A private prison company will run a new U.S. pilot program that would place hundreds of migrants caught crossing the U.S.-Mexico border under house arrest, the U.S. Department of Homeland Security (DHS) told Reuters, an approach that critics say is an extension of for-profit detention.

BI Incorporated, a subsidiary of the private prison company GEO Group, will operate the so-called “home curfew” pilot program, a DHS spokesperson and two U.S. officials said. Immigrants enrolled in the program would be confined to their place of residence in the United States for 12 hours a day and monitored electronically while waiting for their court hearings.

Reuters and other outlets reported last week on the new program, which will generally require immigrants to remain in their residences from 8 p.m. until 8 a.m.

The Biden administration has greatly expanded so-called “alternatives to detention,” such as ankle bracelets and monitoring via mobile phone. The selection of a private prison company to run the home curfew pilot shows how companies could retain a strong foothold in the world of immigration enforcement.

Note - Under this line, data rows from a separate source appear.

Calculated properties

[HSE06] Ag3FeF8 (110) surface in #1, top layer Ag, then F, from the bulk band edges: ionization energy = 7.78 eV
[r2SCAN+rVV10] In0.375Ga0.625Se in R3m, random alloy: formation enthalpy = -0.66 eV atom⁻¹
[r2SCAN] Ba2Mo3As3 in #187, neutral Ba monovacancy (VBa), 1a position, fractional coordinates 0, 0, 0, barium-rich environment: E_form = 2.46 eV
[r2SCAN+rVV10] C7H7MgNO6 in #15: exfoliation energy without layer relaxation = 42.5 meV/Å^2, interlayer d-spacing of the bulk = 3.38 Å, shortest interlayer contact = 1.72 Å
[r2SCAN] LaAuIn in P-62m, neutral In vacancy, In-rich: E_form = 1.81 eV
[r2SCAN+rVV10 with HSE06 band edges] alpha-MoTe2, Mo on the Te site (MoTe), optimal growth conditions for forming the defect: E_form (E_F at midgap) = 4.08 eV
[r2SCAN] Ti6Ni7Al16 (100) surface in #225, top layer half a layer of Ni, then Ti: surface formation energy = 2.06 J m-2
[r2SCAN] Ca0.25Ba0.75Zn2Si2 in #139, disordered solid solution: formation enthalpy = -0.34 eV atom⁻¹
{"formula": "half-Heusler TaRhSn", "case": "temperature: 900, doping: 20", "xc": "a constant relaxation time in r2SCAN with spin-orbit coupling", "n-type Seebeck coefficient S (CRTA, n = 10²⁰ cm⁻³, T = 900 K) [μV K⁻¹]": -233, "S (p-type, 10²⁰ cm⁻³, 900 K, constant τ) [μV K⁻¹]": 474}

PBEsol run on intermetallic MoRu3Ni2 (Amm2, orthorhombic), +2% [100] uniaxial strain finished: V/N = 12.9 Å³ per atom
PBEsol run on Ba2GeSe4 (P21/m, monoclinic), biaxially strained by +2% in the (100) plane finished: V/N = 30.4 Å³ per atom [experimental value: unstrained Ba2GeSe4 (P21/m): volume 30.72 Å³/atom (diffraction)]
PBEsol run on intermetallic Gd4PtHg2Ga (Pmmm, orthorhombic), -1.5% [010] uniaxial strain finished: V/N = 23.3 Å³ per atom
PET-OMat-S (machine-learned potential) run on ordered YP0.2As0.8 (Immm, orthorhombic), biaxially strained by +2.4% in the (001) plane finished: V/N = 25.2 Å³ per atom
MEAM (force field) run on Cr2Fe (P-3m1) finished: V/N = 11.9 Å³ per atom
MEAM (force field) run on FeCo2Ni (I-4m2), +1.6% biaxial strain in the (001) plane finished: V/N = 11.4 Å³ per atom
HSE06 run on Ga2MnSbO8 (Cmmm, orthorhombic) finished: V/N = 10.2 Å³ per atom
r2SCAN run on In5GaAs3Sb3 (Pmm2, orthorhombic), +1.2% [100] uniaxial strain finished: V/N = 30.9 Å³ per atom
PET-OMat-S (machine-learned potential) run on beta-CuCNS (P63mc, hexagonal), -1.6% [1-100] uniaxial strain finished: V/N = 17.4 Å³ per atom [experimental value: unstrained CuCNS (Pbca): volume 16.53 Å³/atom (diffraction)]
PET-OMAD-S+D3(BJ) (machine-learned potential) run on delafossite InAgO2 finished: V/N = 14.4 Å³ per atom [experimental value: volume 14.63 Å³/atom (diffraction)]
r2SCAN+SOC run on intermetallic AuTl (Pnma, orthorhombic) finished: V/N = 23.4 Å³ per atom
LDA run on Ti3HfO (titanium hafnium oxide) (Pm-3m, cubic) finished: V/N = 14.2 Å³ per atom
HSE06+D3(BJ) run on C8H7Cl4N2O2 (P21/m, monoclinic), pressurized to 3 GPa finished: V/N = 10.4 Å³ per atom [experimental value: C8H7Cl4N2O2 (P21/m) at ambient pressure: volume 11.99 Å³/atom (100 K, diffraction)]
r2SCAN run on intermetallic Pd6NiAu (P4/mmm, tetragonal), spin polarisation off finished: V/N = 14.8 Å³ per atom
MACE-MPA-0 (machine-learned potential) run on ordered ZnS0.5Se0.5 (Cm, monoclinic) finished: V/N = 22.0 Å³ per atom
r2SCAN+D3(BJ)-ATM run on Ca2Ti2SnO8 (calcium titanium tin oxide) (C2/m, monoclinic), +1.5% [001] uniaxial strain finished: V/N = 12.8 Å³ per atom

| Formula | Symmetry | System | Method | Theoretical direct band gap [eV] | lab value |
|---|---|---|---|---|---|
| Sr2PbO4 (strontium orthoplumbate) | P21/m | P = 4 GPa | hybrid DFT (HSE06) | 3.137 | Sr2PbO4 (Pbam): optical gap = 1.75 eV (roughly, at room temperature, by diffuse reflectance, on a powder) |
| ordered GaP0.5Sb0.5 | R3m | - | HISS+SOC | 0.368 | - |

Calculated properties

| compound | space group | case | theory | average volume per atom [Å^3/atom] |
|---|---|---|---|---|
| Hf2IrNi3 | R-3m, no. 166 | - | DFT (r2SCAN) | 14 |
| ordered In0.25Al0.75P0.75Sb0.25 | Pmm2, no. 25 | -1.5% biaxial strain in the (001) plane | DFT (PBEsol) | 23 |
| ordered PbSe0.25Te0.75 | P4/mmm, no. 123 | - | HISS | 33 |
| MgCdGe2Bi3As | P1, no. 1 | - | DFT (PBEsol) | 31 |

{"formula": "TiSnGe4O12", "sg": "C2", "xc": "SevenNet-l3i5 (machine-learned potential)", "bulk modulus [GPa]": 80}
{"formula": "Bi4S3Se3", "sg": "Pm", "case": "substitutional lead impurity at the bismuth site (site 7 of 8), 1-in-16 replacement", "xc": "rVV10", "a [angstrom]": 11.44, "unit-cell edge length b [angstrom]": 4.130, "c [angstrom]": 11.79, "average nearest-neighbor distance at the 7-coordinate dopant site [angstrom]": 3.095, "per-atom volume change ΔV/V_0 [%]": 0.199}
{"formula": "AgLiCs2Cl4", "sg": "P4mm", "xc": "GGA-PBEsol", "bulk modulus [GPa]": 20}
{"formula": "MoW2TeS3Se2", "case": "2D sheet", "xc": "r²SCAN", "remark": "doubtful", "hole effective mass (harmonic mean over directions) [m_e]": 0.504}
{"formula": "alpha-cristobalite SiO2(001) surface", "case": "d_slab = 5.3 Å", "xc": "GGA-PBEsol", "EA [eV]": 4.4, "lab value": "SiO2 (amorphous): electron affinity = 0.9 eV (300 K, approximate)"}
{"formula": "Al2SeS", "sg": "R3m", "case": "sheet, 3 layers", "xc": "r2SCAN+D4", "EA [eV]": 4.1}
{"formula": "GaAl", "sg": "R-3m", "xc": "rSCAN", "calculated bandgap [eV]": 0.0}
{"formula": "TiZr2HfO8", "sg": "Amm2", "xc": "r²SCAN", "calculated bandgap [eV]": 3.2}
{"formula": "NiPS4", "sg": "C2/m", "case": "sheet, 1 layer", "xc": "HSE", "maximum atom-resolved spin moment [μ_B]": 1.060}
{"formula": "GaAl2Sc3N6", "sg": "C2/m", "xc": "r2SCAN0", "calculated bandgap [eV]": 3.3}
{"formula": "IrSi", "sg": "P213", "case": "neutral Ir-on-Si antisite, 32-atom cell, Ir-rich", "xc": "GGA-PBEsol", "remark": "doubtful", "formation enthalpy [eV]": 1.6}
{"formula": "ZnMg3TeSe3", "sg": "Imma", "xc": "optB88-vdW", "remark": "doubtful: it includes the strain energy of another functional's geometry", "mixing enthalpy with respect to Cmmm Mg3ZnTe4 and Cmmm Mg3ZnSe4 [meV per atom]": 25.27}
First-principles data

compound & system & theory & remark & result \\
\hline
B-doped Σ3 (112)[1-10] symmetric tilt grain boundary in bcc Mo & energetically preferred interstitial position, 0.73 nm² of boundary area per solute atom & r2SCAN & this method missed its lab check & segregation energy from an interstitial site in bulk Mo (negative if bound) -1.32 eV \\
interfacial H at coincident Mo(001)/TiN(001) & 0.79 nm² of interface per solute atom, surface cell ratio 8:9, relative rotation 45°, residual TiN strain -0.7% / -0.7% & r2SCAN & not checked against measurements; an idealized interface, with no sites tried inside the TiN & segregation energy from an interstitial site in bulk Mo (negative if bound) (most stable site) -0.74 eV \\
H at the Mo(110)/TaN(0001) coincidence interface with Ta-terminated WC-type TaN & 1.05 nm² of interface per solute atom, surface cell ratio 15:14, relative rotation 0.4°, residual TaN strain 1.4% / -0.7% & PBEsol & not checked against measurements; an idealized interface, with no sites tried inside the TaN & segregation energy from an interstitial site in bulk Mo (negative if bound) (most stable site) -0.85 eV \\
Simulation summary

Formula	Space group	Case	Functional	Defect formation energy (no ionic relaxation) [eV]
rock salt CaO	Fm-3m, cubic	neutral V$_\text{Ca}$ center, Ca-rich	r²SCAN	10.53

## rhombohedral Mg2 Se4 Te1 Zn3 (R3m)
LDA results
volume: 24.5 Å³ per atom

## trigonal C6 Si5 Sn1 (P3m1)
PBEsol results
bulk modulus: 202 GPa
Calculated properties

Compound  Space group  Case  Functional  Remark  Result
PZT 50/50  No. 160  interstitial Ni, in the growth environment that most promotes this defect  r²SCAN with HSE06 band edges  further charges may be stable  formation energy in the +4 charge state with the Fermi level at the valence band maximum -4.51 eV; formation energy in the +3 charge state with the Fermi level at the valence band maximum -4.02 eV; formation energy in the +2 charge state with the Fermi level at the valence band maximum -2.89 eV; formation energy in the +1 charge state with the Fermi level at the valence band maximum -0.74 eV; formation energy in the 0 charge state with the Fermi level at the valence band maximum 2.41 eV
AgMoO2(PO4)  No. 14  Cl at the O position, site 4e, (x, y, z) = (0.04, 0.16, 0.76), μ limit with the lowest defect E_form  r²SCAN with HSE06 band edges  -  formation energy in the +1 charge state with the Fermi level at the valence band maximum -1.12 eV; formation energy in the 0 charge state with the Fermi level at the valence band maximum 0.80 eV; formation energy in the -1 charge state with the Fermi level at the valence band maximum 4.21 eV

Calculated properties

| Crystal | Symmetry | System | Functional | Remark | Result | measured |
|---|---|---|---|---|---|---|
| Sc2W | #147 | - | DFT (r2SCAN) | the magnetic order is undecided | maximum local moment m_max 0.49 μB; magnetization 0.01 T; Fermi-level spin polarization magnitude 3 %; FM stabilisation energy against the most favourable competing order 0.0 meV per magnetic atom | - |
| Al9Fe6Ge | #99 | - | DFT (r2SCAN) | - | cell volume per atom 12.5 Å³/atom | - |
| Si3As5 | C2/m | no spin | r²SCAN+rVV10 | - | cell volume per atom 24.5 Å³/atom | - |
| Cr2GeO6 | P42/mnm | bands: r2scan, kelvin: 600 | r²SCAN+DMFT on the frontier bands at 600 K, paramagnetic | - | persistent on-site moment m_loc with the frontier bands treated in DMFT 2 μB | - |
| B3Co3Mn2V | #51 | double counting: fixed, bands: r2scan, kelvin: 600 | r²SCAN+DMFT at 600 K with a fixed double counting | - | relative DMFT spectral weight of the magnetic ions at the poorer gap edge (taken as 0 for no gap or a gap set by a wide band) 0.00 % | - |
| CuGeMn | #216 | - | DFT (r2SCAN) | - | modulus of rigidity (G) 42 GPa; E-modulus 112 GPa | - |
| Ru3Si | #51 | - | DFT (r2SCAN) | - | cell volume per atom 13.0 Å³/atom | - |
| AgF4Tl | #166 | - | HSEsol | - | formation energy from the elements -1.61 eV atom⁻¹ | - |
| As2Se5Si | #5 | - | r²SCAN+rVV10 | - | cell volume per atom 32.0 Å³/atom | - |
| I6MoV | #84 | - | r²SCAN+U+rVV10 | - | formation energy from the elements -0.49 eV atom⁻¹ | - |
| Ba2PF | C2/c | - | DFT (r2SCAN) | - | net spin moment 0.00 μB/atom | - |
| MnV4 | #87 | - | DFT (r2SCAN) | the magnetic order is undecided | net spin moment 0.17 μB/atom | - |
| Ni3O4 | C2/m | - | r²SCAN+U | - | maximum local moment m_max 1.68 μB; magnetization 0.00 T; Fermi-level spin polarization magnitude 100 %; FM stabilisation energy against the most favourable competing order -48 meV per magnetic atom | - |
| AuFeS4Sr2 | #36 | - | DFT (r2SCAN) | - | formation energy from the elements -1.35 eV atom⁻¹ | - |
| FeGa | Pm-3m | - | the learned potential PET-OMATPES, at its own relaxed structure and not DFT's | - | equilibrium volume predicted by a machine-learned interatomic potential 12.62 Å³/atom; formation energy from a machine learning potential at its own optimized geometries 0.092 eV atom⁻¹; formation energy with respect to competing phases, with relaxations and energies from the same ML interatomic potential 212 meV per atom | FeGa (R-3m): volume = 13.33 Å³/atom (diffraction) |
| SrNdCo3 | Cmc21 | - | DFT (r2SCAN) | 4f moments left out | net spin moment 0.00 μB/atom | - |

GEO Group declined to comment and instead referred questions to U.S. Immigration and Customs Enforcement (ICE), which oversees immigration detention and falls under DHS. When asked about the program, a DHS spokesperson referred to the program as part of “impactful detention reforms.”

U.S. President Joe Biden, a Democrat, signed an executive order shortly after taking office in January 2021 phasing out private prison contracts for federal jails to “reduce profit-based incentives” to incarceration and tackle systemic racism.